I think I am very fortunate that my hobby of writing is pretty much free or low cost in terms of materials needed to produce anything. But that doesn’t mean its easy. A year ago I was unstoppable in terms of writing. I could produce one to two thousand words a day and then bam! I hit burnout and everything stopped. I had all this free time, tones of irritability and a bucket of frustration at myself. I was doing so well, what happened? I had many unfinished manuscripts, knew the order of scenes, but wat r werds? I literally couldn’t spell properly for months. My facebook chat logs were an embarrassment. You’d think I never graduated primary school. 
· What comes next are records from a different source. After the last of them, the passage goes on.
Relaxed structures from a DFT study of SiHI adsorbed on Ni/Si-terminated NiSi(010) (axes b < a < c)

They can include metastable forms and reference structures, such as a clean host or a free molecule. Learned potentials proposed many of the starting structures, and made any amorphous part.

A slab (HINi40Si41), relaxed in rev-vdW-DF2 with the first 32 atoms held:
83
Lattice="11.2008 0 0 -5.6004 10.3126 0 0 0 22.5" pbc="T T F"
Ni 1.742 0.04 6
Ni 7.342 0.04 6
Si -0.473 0.931 6
Si 5.128 0.931 6
Ni 1.058 2.618 6
Ni 6.659 2.618 6
Si 3.273 3.509 6
Si 8.873 3.509 6
Ni 1.742 5.196 6
Ni 7.343 5.196 6
Si -0.473 6.087 6
Si 5.128 6.087 6
Ni 1.058 7.774 6
Ni 6.659 7.774 6
Si -2.328 8.666 6
Si 3.273 8.666 6
Si 2.328 1.647 7.682
Si 7.928 1.647 7.682
Ni -1.058 2.538 7.682
Ni 4.542 2.538 7.682
Si 0.473 4.225 7.682
Si 6.073 4.225 7.682
Ni -1.742 5.117 7.682
Ni 3.858 5.117 7.682
Si -3.273 6.803 7.682
Si 2.328 6.803 7.682
Ni -1.058 7.695 7.682
Ni 4.542 7.695 7.682
Si 0.473 9.382 7.682
Si 6.073 9.382 7.682
Ni -1.742 10.273 7.682
Ni 3.858 10.273 7.682
Ni 1.763 0.043 9.341
Ni 7.342 0.046 9.341
Si -0.45 0.947 9.338
Si 5.143 0.944 9.342
Si 3.254 3.512 9.348
Ni 7.354 5.204 9.342
Si 5.167 6.092 9.329
Si 3.257 8.677 9.323
Ni 1.053 2.639 9.37
Ni 6.666 2.64 9.38
Si 8.87 3.514 9.35
Ni 1.725 5.207 9.392
Si -0.483 6.096 9.361
Ni 1.043 7.782 9.358
Ni 6.676 7.788 9.36
Si -2.318 8.645 9.371
Si 2.352 1.634 11.025
Si 7.948 1.619 11.02
Ni -1.082 2.537 11.038
Ni 4.536 2.545 11.019
Ni -1.752 5.103 11.026
Ni 3.884 5.135 10.973
Si 2.373 6.843 11.008
Ni 4.544 7.718 10.968
Si 0.456 9.355 11.031
Si 6.076 9.396 11.017
Ni -1.724 10.271 11.003
Ni 3.891 10.273 10.988
Si 0.416 4.244 11.076
Si 6.079 4.256 11.063
Si -3.291 6.762 11.072
Ni -1.089 7.67 11.1
Ni 1.071 2.643 12.543
Ni 6.646 2.624 12.522
Ni 1.794 5.263 12.505
Ni 7.357 0.047 12.551
Ni 1.734 0.083 12.578
Si 5.212 0.881 12.645
Si 3.187 3.5 12.62
Si 5.139 6.108 12.635
Ni 1.129 7.83 12.578
Ni 6.623 7.837 12.568
Si -0.401 0.907 12.656
Si 8.768 3.395 12.706
Ni 7.284 5.241 12.72
Si -0.339 6.101 12.741
Si -2.421 8.678 12.664
Si 3.272 8.652 12.688
H -3.202 5.939 14.083
Si -1.86 5.062 14.183
I -1.598 4.82 16.633

A slab (HINi40Si41), relaxed in rev-vdW-DF2 with the first 32 atoms held:
83
Lattice="11.2008 0 0 -5.6004 10.3126 0 0 0 22.5" pbc="T T F"
Ni 1.742 0.04 6
Ni 7.342 0.04 6
Si -0.473 0.931 6
Si 5.128 0.931 6
Ni 1.058 2.618 6
Ni 6.659 2.618 6
Si 3.273 3.509 6
Si 8.873 3.509 6
Ni 1.742 5.196 6
Ni 7.343 5.196 6
Si -0.473 6.087 6
Si 5.128 6.087 6
Ni 1.058 7.774 6
Ni 6.659 7.774 6
Si -2.328 8.666 6
Si 3.273 8.666 6
Si 2.328 1.647 7.682
Si 7.928 1.647 7.682
Ni -1.058 2.538 7.682
Ni 4.542 2.538 7.682
Si 0.473 4.225 7.682
Si 6.073 4.225 7.682
Ni -1.742 5.117 7.682
Ni 3.858 5.117 7.682
Si -3.273 6.803 7.682
Si 2.328 6.803 7.682
Ni -1.058 7.695 7.682
Ni 4.542 7.695 7.682
Si 0.473 9.382 7.682
Si 6.073 9.382 7.682
Ni -1.742 10.273 7.682
Ni 3.858 10.273 7.682
Si -0.441 0.922 9.331
Ni 6.642 2.632 9.34
Si 8.821 3.513 9.31
Si -0.436 6.113 9.308
Ni 6.634 7.777 9.343
Si -2.346 8.681 9.341
Ni 1.75 0.056 9.374
Ni 7.331 0.058 9.401
Si 5.134 0.941 9.35
Ni 1.084 2.632 9.367
Si 3.293 3.523 9.362
Ni 1.771 5.203 9.357
Ni 7.32 5.208 9.362
Si 5.112 6.059 9.387
Ni 1.067 7.793 9.356
Si 3.26 8.668 9.35
Ni -1.07 2.545 10.903
Ni -1.737 5.148 10.91
Ni 4.545 2.535 11.037
Si 0.428 4.257 10.983
Si -3.268 6.823 11.002
Ni -1.089 7.695 10.994
Ni 4.519 7.675 11.033
Si 0.434 9.366 11.048
Si 6.036 9.363 11.023
Ni -1.718 10.294 11.031
Ni 3.855 10.281 10.999
Si 2.359 1.676 11.074
Si 7.946 1.706 11.055
Si 6.122 4.153 11.103
Si 2.342 6.758 11.052
Ni 3.905 5.078 11.152
Ni 1.72 0.071 12.537
Ni 7.351 0.078 12.514
Ni 0.941 2.678 12.51
Ni 1.021 7.767 12.548
Si -0.419 0.896 12.619
Si 9.006 3.556 12.635
Ni 1.649 5.221 12.577
Ni 7.443 5.251 12.556
Ni 6.682 7.823 12.569
Si 3.15 8.633 12.635
Si -2.404 8.661 12.641
Si 5.243 0.951 12.701
Si 3.095 3.476 12.745
Si -0.494 6.035 12.677
Si 5.289 6.086 12.652
Ni 6.854 2.694 12.751
Si 4.03 2.053 14.37
I 6.129 3.222 15.287
H 3.248 1.594 15.569

A slab (HINi40Si41), relaxed in rev-vdW-DF2 with the first 32 atoms held:
83
Lattice="11.2008 0 0 -5.6004 10.3126 0 0 0 22.5" pbc="T T F"
Ni 1.742 0.04 6
Ni 7.342 0.04 6
Si -0.473 0.931 6
Si 5.128 0.931 6
Ni 1.058 2.618 6
Ni 6.659 2.618 6
Si 3.273 3.509 6
Si 8.873 3.509 6
Ni 1.742 5.196 6
Ni 7.343 5.196 6
Si -0.473 6.087 6
Si 5.128 6.087 6
Ni 1.058 7.774 6
Ni 6.659 7.774 6
Si -2.328 8.666 6
Si 3.273 8.666 6
Si 2.328 1.647 7.682
Si 7.928 1.647 7.682
Ni -1.058 2.538 7.682
Ni 4.542 2.538 7.682
Si 0.473 4.225 7.682
Si 6.073 4.225 7.682
Ni -1.742 5.117 7.682
Ni 3.858 5.117 7.682
Si -3.273 6.803 7.682
Si 2.328 6.803 7.682
Ni -1.058 7.695 7.682
Ni 4.542 7.695 7.682
Si 0.473 9.382 7.682
Si 6.073 9.382 7.682
Ni -1.742 10.273 7.682
Ni 3.858 10.273 7.682
Si 5.146 0.937 9.338
Ni 1.046 2.63 9.338
Si 3.262 3.54 9.341
Si 8.851 3.5 9.341
Ni 7.345 5.21 9.349
Si -0.462 6.106 9.341
Ni 1.064 7.783 9.343
Ni 1.74 0.047 9.358
Ni 7.347 0.047 9.361
Si -0.478 0.935 9.354
Ni 6.657 2.633 9.373
Ni 1.743 5.219 9.378
Si 5.138 6.095 9.357
Ni 6.668 7.789 9.382
Si -2.331 8.661 9.352
Si 3.262 8.671 9.351
Si 2.35 1.657 11.003
Ni -1.109 2.524 11.035
Ni 4.531 2.577 10.981
Si 0.448 4.181 11.007
Si 6.082 4.246 11.046
Ni -1.745 5.106 10.977
Ni -1.064 7.676 11.046
Ni 4.537 7.712 11.023
Si 0.453 9.343 11.008
Si 6.051 9.399 11.038
Ni -1.725 10.278 10.987
Ni 3.84 10.275 11.041
Si 7.883 1.599 11.094
Ni 3.898 5.149 11.072
Si -3.235 6.819 11.055
Si 2.327 6.841 11.082
Ni 1.74 0.109 12.539
Ni 1.738 5.196 12.53
Ni 1.068 2.641 12.558
Ni 6.619 2.651 12.583
Ni 7.366 5.251 12.592
Si -0.377 5.97 12.597
Ni 6.739 7.871 12.581
Si -0.398 0.912 12.676
Si 5.07 0.999 12.678
Si 3.201 3.466 12.666
Si 8.769 3.481 12.664
Si 5.262 6.144 12.676
Si 3.238 8.659 12.689
Ni 1.604 10.294 12.664
Ni 1.061 7.777 12.784
Si -2.294 8.779 12.784
Si -0.246 9.222 14.022
H 0.561 7.723 14.293
I -0.15 9.837 16.427

A slab (HINi40Si41), relaxed in rev-vdW-DF2 with the first 32 atoms held:
83
Lattice="11.2008 0 0 -5.6004 10.3126 0 0 0 22.5" pbc="T T F"
Ni 1.742 0.04 6
Ni 7.342 0.04 6
Si -0.473 0.931 6
Si 5.128 0.931 6
Ni 1.058 2.618 6
Ni 6.659 2.618 6
Si 3.273 3.509 6
Si 8.873 3.509 6
Ni 1.742 5.196 6
Ni 7.343 5.196 6
Si -0.473 6.087 6
Si 5.128 6.087 6
Ni 1.058 7.774 6
Ni 6.659 7.774 6
Si -2.328 8.666 6
Si 3.273 8.666 6
Si 2.328 1.647 7.682
Si 7.928 1.647 7.682
Ni -1.058 2.538 7.682
Ni 4.542 2.538 7.682
Si 0.473 4.225 7.682
Si 6.073 4.225 7.682
Ni -1.742 5.117 7.682
Ni 3.858 5.117 7.682
Si -3.273 6.803 7.682
Si 2.328 6.803 7.682
Ni -1.058 7.695 7.682
Ni 4.542 7.695 7.682
Si 0.473 9.382 7.682
Si 6.073 9.382 7.682
Ni -1.742 10.273 7.682
Ni 3.858 10.273 7.682
Si 5.195 0.932 9.294
Si 3.239 3.546 9.315
Si -2.356 8.633 9.332
Ni 1.72 0.037 9.375
Ni 7.376 0.042 9.361
Si -0.482 0.94 9.363
Ni 1.028 2.633 9.365
Ni 6.685 2.641 9.355
Si 8.903 3.509 9.378
Ni 1.73 5.222 9.362
Ni 7.365 5.202 9.358
Si -0.476 6.082 9.362
Si 5.127 6.127 9.352
Ni 1.064 7.789 9.368
Ni 6.652 7.787 9.364
Si 3.292 8.669 9.379
Ni 4.542 2.556 10.889
Ni -1.722 10.255 10.86
Si 7.924 1.63 11.041
Si 2.405 1.674 10.961
Si 6.051 4.257 11.006
Ni 3.878 5.16 11.002
Si -3.247 6.776 11.041
Ni -1.064 7.673 11.012
Si 0.449 9.41 11.047
Ni -1.09 2.518 11.129
Si 0.465 4.206 11.054
Ni -1.71 5.094 11.092
Si 2.304 6.807 11.066
Ni 4.495 7.727 11.124
Si 6.089 9.346 11.089
Ni 3.893 10.287 11.089
Ni 1.92 0.08 12.484
Ni 6.513 2.613 12.514
Ni 1.208 2.672 12.544
Si -0.197 0.925 12.623
Si 4.986 0.898 12.627
Ni 1.78 5.194 12.569
Ni 7.317 5.201 12.576
Ni 0.986 7.823 12.594
Ni 6.72 7.782 12.593
Si 3.046 8.727 12.642
Ni 7.215 0.172 12.742
Si 3.342 3.489 12.658
Si -0.366 6.028 12.717
Si 5.205 6.068 12.691
Si -2.321 8.608 12.679
Si 8.765 3.478 12.782
Si 8.023 1.752 14.199
I 10.417 0.546 15.165
H 7.535 2.129 15.571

My brain and body were tied together and while the body was capable, the brain was done. No words from me. Good thing I had a job to occupy my time and give me money or I’d be screwed. I’m not a freelancer because I don’t really want to work with people and I want to spend all my time writing for myself. I’m not going to push out a ton of stories by writing other people’s ones. Do it yourself. Make time or fail.

Then what?

In 9 weeks I’m going to be 28 years old! I’ve never been so old before. Yesterday I was thinking about my future as a writer and storyteller. Currently, I’m making very little from my writing, but I do only have four titles out. My immediate plan of 10 books by age 30 seems like something I’ll accomplish either on time or even beforehand.

But then what?

All the money I’m earning at the moment is coming from my day job as bartender/waitress. It helps immensely that living in the UK means I do not have to worry about healthcare 🙂

But sometimes my thoughts go to where I’ll be in ten, twenty even thirty years time. I have ideas of what or where I’ll be like to be. I’m planning on still being writing, I’ll be disappointed if I’m not getting some form of decent income from it. I expect that after a decade of publishing I’ll start to see those dividends. But if I don’t, I won’t regret writing at all.

I try not to compare myself to other authors regardless of how they become more well known than me because their path is different to mine. But then again it would be nice to have enough of an income to take an extra day off work to work on my stories instead of using the time between my shifts. But the only way that can happen is to keep on writing.